Example in the symmetric group

Further information: symmetric group:S6

(This example demonstrates the stronger fact that automorph-conjugacy is not finite-conjugate-intersection-closed).

Let G be the symmetric group on six letters: \{ 1,2,3,4,5,6 \}. Let H, K be the following 2-Sylow subgroups of G:

H = \langle (1,3,2,4) , (1,2), (5,6) \rangle ;\qquad K = \langle (1,2), (3,5,4,6), (5,6) \rangle

In other words, H is the internal direct product of a 2-Sylow subgroup on \{ 1,2,3,4\} with the 2-Sylow subgroup on \{ 5,6\}, while K is the internal direct product of the 2-Sylow subgroup on \{ 1,2 \} with a 2-Sylow subgroup on \{ 3,4,5,6 \}.

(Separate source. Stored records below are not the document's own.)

DFT results

When a slab model of the monoclinic HfO₂ (010) surface (P21/c, free-standing, 6 cation layers) (1 O replaced by 2 Cl apiece on each surface per 26 Å² cell) is calculated with r²SCAN+rVV10 (remark: not checked against measurements), the specific surface energy (mean of both faces, relative to the crystal and free HCl and H2O at 0 K) is 1.38 J m-2, the total energy referenced to the monoclinic (P21/c) bulk crystal and isolated HCl and H₂O at T = 0 K is 377.4 meV per cation, the reaction energy ΔEr of the pristine film with HCl, releasing H₂O, per O replaced by 2 Cl (negative if favourable) is -0.689 eV, the magnitude of the vacuum-level step across the film is 0.02 eV and the ionisation energy change ΔIE from the bare film (bulk band-edge reference, two-face average) is 0.34 eV.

Calculated properties

1. AuHf4GeN2 (P-6m2, hexagonal): PBEsol (remark: without LO-TO splitting) highest Γ-point phonon frequency 531 1/cm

Calculated properties

At the a learned potential, harmonic, on a structure that the potential relaxed and DFT didn't level, barium molybdenum oxide (Ba3Mo2O9) [R-3c] shows a wavenumber of the lowest-lying q = 0 optical phonon computed with an ML potential (negative for an unstable mode) of 70 cm-1, a maximum phonon frequency at Γ from a machine-learned interatomic potential (no NAC) of 850 cm-1, a MLIP-predicted frequency of the softest cell-doubling mode (negative for an unstable mode) of 43 cm-1, an imaginary soft-mode frequency from an ML potential (most negative value, 0 if none) of 0 cm-1, a MLIP maximum phonon frequency of 854 cm-1 and a ⟨ωph⟩ (ML potential) of 329 cm-1.

According to r2SCAN+rVV10, PrNiBi [F-43m] has an atomic volume of 24.0 A^3/atom.

According to r2SCAN meta-GGA, a (100) slab of nickel monophosphide (NiP) [Cmc21] (treated as non-magnetic) has a surface energy per unit area of 0.88 J/m^2.

According to DFT (PBEsol), La2NiZn2 intermetallic [Cmcm] has a formation energy of -0.28 eV per atom.

According to r2SCAN meta-GGA, Mn4SiBi2 [I4/mcm] has a B0 of 50 GPa.

At the r2SCAN meta-GGA level, calcium indium gallium oxide (CaInGaO4) [Pnma] shows an atomic volume of 13.2 A^3/atom.

At the r2SCAN meta-GGA level, the (102) surface of Zr2Si3 [Pmma] shows a workfunction of 4.35 eV.

At the r2SCAN+rVV10 level, MgAl2SiO6 [R3] shows a total magnetic moment per atom of 0.00 Bohr magnetons per atom.

According to r2SCAN meta-GGA, scandium mercury boride (Sc5Hg4B8) [P-3m1] has a formation energy of -0.67 eV per atom.

According to DD-RSH-CAM with spin-orbit coupling, Al5SbAs4 [I-4] has a calculated electronic band gap of 1.94 eV.

At the r2SCAN meta-GGA level, magnesium cobalt silicide (MgCoSi) [P4/nmm] shows a B0 of 112 GPa.

At the HSE06 hybrid DFT level, TaSbO4F2 [C2] shows a calculated minimum direct band gap of 4.61 eV.

At the r2SCAN meta-GGA level, LiHfPd intermetallic [P4/nmm] shows a crystal density of 9.47 g/cm³, an E_hull (compound itself excluded from the hull) of 91 meV per atom, a cohesive energy of the solid of 4.44 eV per atom and a N(EF) of 0.47 per eV per atom.

According to r2SCAN+rVV10, Er6IrI10 [P-1] (remark: 4f moments left out; the magnetic order is undecided) has a maximum local magnetic moment of 0.05 μB and a magnetic polarization J of 0.02 T.

According to r2SCAN meta-GGA, CrPt4Ga2 intermetallic [P-1] has a B0 of 167 GPa.

At the r2SCAN meta-GGA level, Ca2NiCoN2 [P42/mnm] shows an atomic volume of 14.7 A^3/atom.

According to r2SCAN meta-GGA, HfFeSn [F-43m] has a formation energy of -0.14 eV per atom.

According to r2SCAN meta-GGA, lithium yttrium aluminum silicide (LiY4AlSi2) [Pmm2] has a maximum local magnetic moment of 0.14 μB, a magnetic polarization J of 0.04 T, an absolute DOS spin polarization at EF of 24 % and a lowest energy among non-FM spin configurations, referenced to FM of 40 meV per magnetic atom.

At the r2SCAN meta-GGA level, VP2O7 [C2/c] shows an atomic volume of 12.1 A^3/atom. In the lab, it shows a volume of 12.21 Å³/atom (diffraction).

According to DD-r2SCANH with spin-orbit coupling, Mg3Se2S [C2] has a calculated electronic band gap of 4.75 eV.

At the G0W0@r2SCAN (with r2SCAN's spin-orbit coupling added) level, Ca3MgCdSb2Te2 [R3m] shows a calculated minimum direct band gap (G0W0+SOC) of 1.88 eV and a calculated energy of the minimum direct gap above Eg in G₀W₀ with SO coupling of 0.06 eV.

According to DFT-LDA, scandium platinum germanide (ScPt5Ge) [P4/mmm] has a crystal density of 16.72 g/cm³, an E_hull (compound itself excluded from the hull) of -32 meV per atom and a N(EF) of 0.37 per eV per atom.

According to PET-MAD, the (31-3) surface of IrPt [C2/m] has a machine learning force field (MLFF) energy of nondissociative H2O adsorption at MLFF-relaxed geometries of -0.52 eV.

At the DFT-LDA level, strontium zinc silicide (SrZnSi) [P63/mmc] shows a formation energy of -0.47 eV per atom.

Calculated properties

Co6 Ir1 Ta1 [P4/mmm] was studied in SOGGA, where its net magnetization equals 0.5 Bohr magnetons per atom.
Co1 Mn2 Pt5 [P3m1] ((0001) plane strained biaxially by +1.5%) was studied in r²SCAN, where its density of states within about 0.2 eV of the Fermi energy equals 0.651 states/eV per atom, its spin polarisation near the Fermi level equals 11.94 % and its maximum spin magnetic moment on a single atom equals 4.007 μ_B.
C10H34N4Li2O22P4 [P-1] was studied in r2SCAN+D3(BJ), where its crystallographic density Dx equals 1.825 g/cm3, its average nearest-neighbor distance equals 1.139 Å, its lattice parameter b equals 6.625 Å, its c lattice constant equals 15.50 Å and its average nearest-neighbor distance at the 5-coordinate Li site equals 2.093 Å.
Cu1 Mo1 [Pm-3m] was studied in optB88-vdW (remark: doubtful: it includes the strain energy of another functional's geometry), where its formation energy from the elements equals 0.5 eV atom⁻¹.
Ba2 Mg1 O6 S1 [Fm-3m] was studied in GGA-PBEsol (remark: without LO-TO splitting), where its highest Γ-point phonon frequency equals 679 cm-1.
Within GGA-PBEsol, Cu2 Mn1 O6 Te1 [R3] is found to have a mean atomic volume of 10 Å3/atom.
Pb7 Se8 Sn1 [Fm-3m] was studied in MACE-MPA-0 (machine-learned potential), where its polycrystalline longitudinal sound velocity equals 3.087 km s⁻¹, its vt (polycrystal) equals 1.683 km s⁻¹ and its elastic Debye temperature θD equals 180.0 K.
Within sX-LDA, Bi2 Fe1 O6 Sr1 [R3] (up-up-down spin configuration) is found to have a net magnetization of 0.1 Bohr magnetons per atom.
Within r²SCAN, As2 Ce1 Co1 Ni1 [P4/nmm] (-3.6% axial strain in the [110] direction) is found to have a mean atomic volume of 16 Å3/atom.
Within GGA-PBEsol, KReF6 [Fm-3m] (+3% uniaxial strain along [110]) is found to have a net magnetization of 0.2 Bohr magnetons per atom.
Within GGA-PBEsol, Bi2 Nb1 Rb1 Se6 [C2/m] is found to have an average nearest-neighbor distance at the 7-coordinate Rb site of 3.517 Å.
Cr1 Ge2 [P6222] was studied in AM05 (remark: doubtful: the gap is so narrow that the bands may be inverted), where its reciprocal of the direction-averaged inverse hole effective mass equals 1.127 m₀.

Computed values

RbKAu2Se2 (space group P-3m1) by PET-OMat-S+D3(BJ) (machine-learned potential) → lowest optical phonon at the zone centre (negative if imaginary) 35.57 cm⁻¹
Ca3Fe2PbO9 (space group P-3m1), same cell size and shape as Ba3Fe2PbO9 by GGA-PBEsol → density of states within about 0.4 eV of the Fermi level 0.260 states/eV per atom, spin polarisation near the Fermi level -33.77 %, largest spin moment on one atom 2.337 μB
Ce2N2S (space group P-3m1) by r²SCAN → lowest optical phonon at the zone centre (negative if imaginary) 118.0 cm⁻¹
Al2NP (space group P-4m2) by PBEsol+D4 → bulk modulus 131 GPa
CsAuCdSe2 (space group Cmme), biaxial ε∥ = -1.5%, (001) plane by r²SCAN → volume 31.0 Å³ per atom
CuC4N2H4Cl2 (space group C2/m) by vdW-DF2 → largest spin moment on one atom 0.514 μB
NbOCl2Br (space group C2/m) by rVV10 → lowest optical phonon at the zone centre (negative if imaginary) -111.2 cm⁻¹
Au2Ag2Al (space group I4/mmm) by PET-MAD-S 1.6 (machine-learned potential) → lowest optical phonon at the zone centre (negative if imaginary) 54.20 cm⁻¹
SnGe2Si5 (space group P-42m), +2% uniaxial strain along [001] by SG4 → volume 22.2 Å³ per atom
Zr2MoRu (space group Fm-3m) by LDA → formation energy -0.28 eV per atom
AgSn4 (space group Ccce) by optB86b-vdW → volume 25.7 Å³ per atom
Zr6CdAg (space group Pm-3) by r2SCAN+SOC → density of states within about 0.2 eV of the Fermi level 1.083 states/eV per atom
CaZnO2 (space group P3_121) by GGA-PBEsol (remark: without LO-TO splitting) → highest zone-center phonon 609 cm⁻¹
hexagonal Co2Ge (space group P63/mmc) by PET-OMat-S (machine-learned potential) → volume 11.6 Å³ per atom
SnGe3 (space group Cmcm) by GGA-PBEsol → formation energy 0.03 eV per atom
Ni2GaAl (space group Fm-3m) by GGA-PBEsol → density of states within about 0.2 eV of the Fermi level 0.427 states/eV per atom, mean Fermi velocity 7.112 10⁵ m/s, Drude plasma energy (mean over directions) 7.256 eV, resistivity times mean free path, ρλ (mean over directions) 7.162 10⁻¹⁶ Ω m²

| Compound | Symmetry | Method | Volume [A^3/atom] | experiment |
|---|---|---|---|---|
| sphalerite-type CdSe | - | GGA-PBE | 30 | CdSe (P63mc): volume = 28.05 Å³/atom (diffraction) |
| ZrVB$_{2}$ | P4/mmm, No. 123 | DFT-LDA | 12 | - |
{"formula": "Ba2CuN2", "sg": "I4/mmm, #139", "case": "neutral B_i defect, 25-atom supercell, referenced to the pure elements", "xc": "LDA", "remark": "doubtful: it includes the strain energy of another functional's geometry", "formation energy [eV]": -2.6}
{"formula": "RhPt3Al4", "sg": "R3, #146", "case": "Pd_Pt defect, 1 out of 12", "xc": "MS1", "density of states within about 0.4 eV of the Fermi level [states/eV per atom]": 0.415}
compound & symmetry & system & theory & result & experimental value \\
\hline
periclase (magnesium oxide) & - & - & PBE+D4 & mean atomic volume 9 Å³/atom & volume 9.34 Å³/atom (296 K, diffraction) \\
CsCl-type LaCd & Pm-3m & at 1 GPa & PBEsol & bulk modulus B 55 GPa & - \\
zincblende zinc sulfide & No. 216 & (001) in-plane biaxial strain of +2.4% & LDA & calculated E_g (direct) 1.855 eV & unstrained ZnS (zincblende, F-43m): band gap 3.7 eV (300 K) \\
B2 AlIr & - & - & rev-vdW-DF2 & average v_F 4.376 10⁵ m/s; Drude plasma energy ħω_p averaged over directions 4.403 eV; product of resistivity and electron mean free path, averaged over directions 22.75 10⁻¹⁶ Ω m² & - \\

{"formula": "hydrogen interstitial defect in amorphous In-Ga-Zn oxide of metal composition In:Ga:Zn = 3:2:1", "case": "q = +1, H attached to an O that binds Ga at 1.97 Å, In at 2.22 Å and In at 2.47 Å, with the second-nearest O 1.93 Å from H", "xc": "DFT (r2SCAN)", "remark": "a learned potential made the glass; this method's wavenumbers just missed their lab check", "harmonic O–H stretch wavenumber [cm^-1]": 3545, "O–H bond distance [Å]": 0.975, "QB(H) [e]": 0.60}
{"formula": "hydrogen interstitial defect in amorphous In-Ga-Zn oxide of metal composition In:Ga:Zn = 1:1:2", "case": "defect charge -1, OH group bound through O to two Zn (2.05, 2.24 Å) and one In (2.24 Å), next-nearest O at 2.28 Å from H", "xc": "DFT (r2SCAN)", "remark": "a learned potential made the glass; this method's wavenumbers just missed their lab check", "harmonic O–H stretch wavenumber [cm^-1]": 3639, "O–H bond distance [Å]": 0.972, "QB(H) [e]": 0.57}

First-principles data

Q: What does r²SCAN give for H at the Rh(111)/α-Al2O3(0001) coincidence interface with Al-terminated α-Al2O3 (lowest-energy site, one solute atom per 0.75 nm², 3:1 surface unit cell match, twist angle 30°, Al2O3 strain -2.2% and -2.2%) (remark: an idealized interface, with no sites tried inside the Al2O3; the host has moments that may be an artifact)?
A: The shortest H-Rh distance from the solute is 1.85 Å and the Voronoi volume of the H solute is 7.4 Å³.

DFT results

| Crystal | Symmetry | Theory | Result |
|---|---|---|---|
| r-BN | - | r²SCAN+rVV10 | in-plane electron effective mass m*<sub>ab</sub> 0.43 m_0; electron mass parallel to the c-axis 0.77 m_0 |
| C15H13FN2O | C2 | r²SCAN+rVV10 | m<sub>e</sub>* along b 1.7 m_0; effective mass of electrons at an angle of 24° to the normal of the ab plane 3.1 m_0; [10−1]-direction electron mass 20 m_0 |
| FrBiSe<sub>2</sub>O<sub>8</sub> | R-3 | DFT (r2SCAN) | in-plane electron effective mass m*<sub>ab</sub> 0.57 m_0; electron mass parallel to the c-axis 1.1 m_0 |
| Tl<sub>2</sub>RbBSe<sub>3</sub> | P2<sub>1</sub>/m | r²SCAN+rVV10 | m<sub>e</sub>* along b 0.27 m_0; m<sub>e</sub>* at 11° from [101] 1.0 m_0; m<sub>e</sub>* at 23° from [10−1] 1.8 m_0 |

At the GGA-PBEsol level, FePtNi (space group P3m1) shows a formation energy of -0.04 eV per atom.
According to GGA-PBEsol, neutral antisite In on the As sublattice (site 1 of 3) in In2Al3P2As3 (space group R3m) (30-atom simulation cell) has a mean outward shift of the defect site's first shell of neighbours of 0.100 Å and a largest shift of a host atom of 0.353 Å.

When sodium selenide (Na$_{2}$Se) (P4/nmm) is calculated with r²SCAN+rVV10, the ρ$_{calc}$ is 2.88 g cm⁻³, the energy relative to competing phases is 63 meV atom⁻¹ and the atomisation energy per atom is 2.85 eV atom⁻¹. In experiments on Na2Se (Fm-3m), the density is 2.62 g/cm³ (298 K) and the cohesive energy is 2.72 eV per atom (heats of formation). We ran hybrid DFT (HSE06) on ScTi$_{8}$Cl$_{18}$ (P1) and found that its E$_{g}$^HSE06 is 1.79 eV. We ran r²SCAN+U on manganese(IV) oxyhydroxide (MnO(OH)$_{2}$) (Cm) and found that its magnetic moment per atom is 0.00 μ_B/atom. When GdPtIn (P-62m) is calculated with DFT (r2SCAN), the maximum local moment m$_{max}$ is 7.13 μ_B, the μ$_{0M}$ is 1.31 T, the magnitude of the spin polarisation P at the Fermi energy is 8 % and the magnetic energy difference ΔE = E$_{other}$ − E$_{FM}$ (lowest-energy other order) is 11 meV per magnetic atom.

The intersection is given by:

H \cap K = \langle (1,2), (3,4), (5,6) \rangle.

Now, note that:

  • Both H and K are automorph-conjugate, because they are both Sylow subgroups, and Sylow implies automorph-conjugate.
  • H \cap K is not automorph-conjugate. To see this, note that G has an outer automorphism that sends transpositions to triple transpositions. Under this automorphism, H \cap K goes to a subgroup of G that contains three commuting triple transpositions. If this is conjugate to H \cap K, then H \cap K should also contain three commuting triple transpositions. But it doesn't.